Eurasia Group analysts have measured the state of the Russian railroad system and studied the regulation of Internet service providers in Pakistan. But Miskovic says they also are capable of heady macro analysis: the rise of political Islam in the Middle East, the role of diasporas in societies, how cities affect national stability. If the question involves political calculation, the company will tackle it.

Students of intelligence analysis will recognize that such big-picture reports are not only the kind of product the CIA and others would like to make, but increasingly the kind they need to make. The recent intelligence critiques have found that the government is too focused on "current analysis" and doesn't take a longer term view of the world's trouble zones.

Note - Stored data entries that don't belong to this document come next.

| Compound | Space group | Case | Method | Remark | Result |
|---|---|---|---|---|---|
| 90.5In2O3–9.5ZrO2 glass (mol%) | - | - | ML-r2SCAN | a learned potential made the glass | static k value 17 |
| V4Mo3C8 | I4/mmm | - | ML-r2SCAN | - | ΔEf -0.2 eV atom⁻¹ |
| Ag33Ge13Te54 glass | - | - | ML-r²SCAN+rVV10 | a learned potential made the glass | Young's modulus E 33 GPa |
| interface of GaAs0.75Sb0.25 with Cd0.875Mg0.125S0.8125Te0.1875 on GaAs(001) | - | - | ML-HSE06 + spin-orbit coupling | this method failed a lab check | valence band offset (GaAs0.75Sb0.25 relative to Cd0.875Mg0.125S0.8125Te0.1875) 1.1 eV |
| interface of AgNbO3 with PbSnO3 on LaScO3(001) | - | - | an ML model of a dielectric-dependent hybrid + spin-orbit coupling | this method failed a lab check | valence band offset (AgNbO3 relative to PbSnO3) 0.3 eV |
| Al8Tl3In2Sb10P11 | P-1 | interstitial Al, in the growth that favours it most | ML-r²SCAN+rVV10 with HSE06 band edges | further charges may be stable | defect formation energy at mid-gap 2.4 eV |
| Zr3AgRh7 | P1 | - | ML-r2SCAN | - | intrinsic resistivity at 300 K 39 μΩ·cm |
| ZrFe5Ga7(031) surface | Imm2 | - | ML-r2SCAN | - | surface energy γ 1.6 J m-2 |
| PdAl | P21/m | neutral missing palladium atom, palladium-rich environment | ML-r2SCAN | - | E_form 2.2 eV |
| Ba3Nb2O8(0001)/SrO(100) interface | - | - | ML-r²SCAN+rVV10 with HSE06 band edges | - | valence band offset (Ba3Nb2O8 relative to SrO) -1.6 eV |
| interface of MgS with In0.25Al0.25Ga0.5As0.5625Sb0.4375 on InP(001) | - | - | ML-HSE06 + spin-orbit coupling | this method failed a lab check | valence band offset (MgS relative to In0.25Al0.25Ga0.5As0.5625Sb0.4375) -2.4 eV |
| LuMg(111) contact on BaSe(100) | - | - | ML-r²SCAN+rVV10 with HSE06 band edges | this method failed a lab check | Ec − EF at the interface 0.1 eV |
| amorphous SiO2/HfO2 with a mixed-oxide dipole layer (75% Nd, 25% Ca) | - | - | ML-r2SCAN | a learned potential made the glass; this method failed a lab check; the HfO2 is largely crystalline | threshold voltage shift -0.69 V |
| Ag2Ga3As4 | P-4m2 | Ag and As on each other's sites, charge: 0 | ML-r2SCAN | - | ΔE for site exchange of a nearby atom pair 1.0 eV |
| Sr4Ga2NiPt(112) surface | Cccm | - | ML-RPBE | - | N adsorption energy (RPBE) -0.5 eV |
| interface of GaP0.625Sb0.375 with AlAs0.9375Sb0.0625 on In0.9375Ga0.0625P(001) | - | - | ML-HSE06 + spin-orbit coupling | this method failed a lab check | conduction band offset (AlAs0.9375Sb0.0625 relative to GaP0.625Sb0.375) -0.1 eV |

The benefit of consulting firms and think tanks might be that such groups can take a longer view, one less encumbered by the ideological leanings of a given administration, which might be preoccupied with current crises. As Miskovic puts it, Eurasia Group specializes in "the things that ought to be on [the client's] radar, but aren't yet."

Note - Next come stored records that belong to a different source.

# Surrogate-model predictions for real and hypothetical materials (not first-principles results)

Li4Ti3S14 (C2/c); ML-DFT-r2SCAN; high-frequency dielectric constant ε$_{∞}$ (r2SCAN): 7.19
Nd$_{2}$TeO$_{6}$ (C2/m); ML-DFT-HSE06; high-frequency dielectric constant: 3.76
Na2Mo3O8(TeO3)2 (P-1); ML-DFT-r2SCAN; high-frequency dielectric constant: 4.35
CaSn$_{2}$S$_{3}$ (P$\bar{3}$m1); ML-r2SCAN and r2SCAN+rVV10; high-frequency dielectric constant: 11.1
SrLaAsTe (R3m); ML-r2SCAN and r2SCAN+rVV10; high-frequency dielectric constant: 8.3
AuRbO$_{2}$ (Pba2); ML-r2SCAN+U and HSE06; high-frequency dielectric constant: 3.66
Ga$_{3}$Al$_{2}$As$_{3}$S$_{3}$ (Pmm2); ML-DFT-r2SCAN; high-frequency dielectric constant: 7.08
RaAs$_{2}$O$_{6}$ (P$\bar{3}$1m); ML-DFT-r2SCAN; high-frequency dielectric constant: 3.32
CsKNaBP$_{2}$ (P4/nmm); ML-DFT-r2SCAN; high-frequency dielectric constant ε$_{∞}$ (r2SCAN): 4.21
Cu2Si2Ag4TeS7 (P-1); ML-DFT-HSE06; high-frequency dielectric constant: 6.97
Ta6Zn7Sn6O31 (P21212); ML-HSE06, on the structure from r2SCANh; high-frequency dielectric constant (HSE06): 4.50
CaLa$_{2}$Te$_{4}$ (P2/m); ML-DFT-HSE06; high-frequency dielectric constant: 6.78
Zn$_{5}$I$_{2}$O$_{12}$ (zinc orthoperiodate) (R$\bar{3}$); ML-DFT-r2SCAN; high-frequency dielectric constant: 4.30
GaAl$_{2}$F$_{9}$ (P321); ML-DFT-HSE06; high-frequency dielectric constant: 1.93
CsGePb$_{9}$S$_{6}$I$_{9}$ (Cm); ML-DFT-r2SCAN; high-frequency dielectric constant: 7.18
Ti$_{3}$Ge$_{7}$O$_{20}$ (Cmmm); ML-r2SCAN and PBEsol+U; high-frequency dielectric constant: 5.31
Ag$_{2}$TiF$_{6}$ (silver hexafluorotitanate) (P4$_{2}$/mnm); ML-DFT-HSE06; high-frequency dielectric constant: 2.57
Cs$_{8}$Pb$_{7}$HgBr$_{24}$ (P$\bar{1}$); ML-DFT-r2SCAN; high-frequency dielectric constant ε$_{∞}$ (r2SCAN): 4.26
HgBeTe2 (Pmn2_1); ML-r2SCAN and r2SCAN+rVV10; high-frequency dielectric constant: 9.5
PbTiO$_{3}$ (lead(II) titanate) (I4/m); ML-DFT-HSE06; high-frequency dielectric constant: 4.96
BaBi$_{2}$Se$_{4}$ (R$\bar{3}$m); ML-DFT-HSE06; high-frequency dielectric constant: 10.2
Bi2S5 (P-1); ML-r2SCAN and r2SCAN+rVV10; high-frequency dielectric constant: 10.2
Tl$_{2}$ZnO$_{2}$ (Ibam); ML-DFT-r2SCAN; high-frequency dielectric constant: 7.04
RaCaZnF$_{6}$ (P$\bar{3}$1c); ML-DFT-HSE06; high-frequency dielectric constant: 2.06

As governments become more interdependent-economically and politically, especially in the face of terrorism-Miskovic is betting that the market for outsourced intelligence will grow. She doesn't worry about the government poaching her employees. Many of them aren't U.S. citizens, which reduces their chances of landing a government job.

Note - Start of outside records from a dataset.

Within ML-r2SCAN, Cu/Pt site exchange in monoclinic Cu2 Mg3 O10 Pt1 Y2 (C2/m) (charge: 0) is found to have an energy to exchange two nearby atoms of 1.11 eV.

Values estimated by a neural network for possibly hypothetical materials (not calculations):

Cu6TaNbS8 [P-4m2] by ML-r²SCANh => static k value 5.86
Al-terminated Ti2AlN(0001)–Fe(110) interface by ML-r²SCAN+rVV10 (remark: this method failed a lab check) => ideal work of separation (W_sep) 3.97 J/m²
a-Si0.7Ba0.3O1.03N0.44/GaN interface by ML-r²SCAN with hybrid band edges (remark: a learned potential made the glass; this method failed a lab check) => CBO (Si0.7Ba0.3O1.03N0.44 relative to GaN) 2.42 eV
ScGa on N-terminated diamond(111) by ML-r2SCAN => interfacial energy per unit area (γ_int) 3.52 J/m²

Now, with the Intellibridge acquisition, Eurasia Group is trying to identify the best potential government clients, Miskovic says. The firm never has relied much on marketing, preferring the personal recommendations of clients when building the business. In the closed, suspicious world of U.S. intelligence, that's probably a smart strategy for a lesser-known player. The company already has some government clients, which Miskovic won't disclose. But, she says, given the nature of the work Eurasia Group is doing for them right now, "it would surprise me if others didn't find it useful."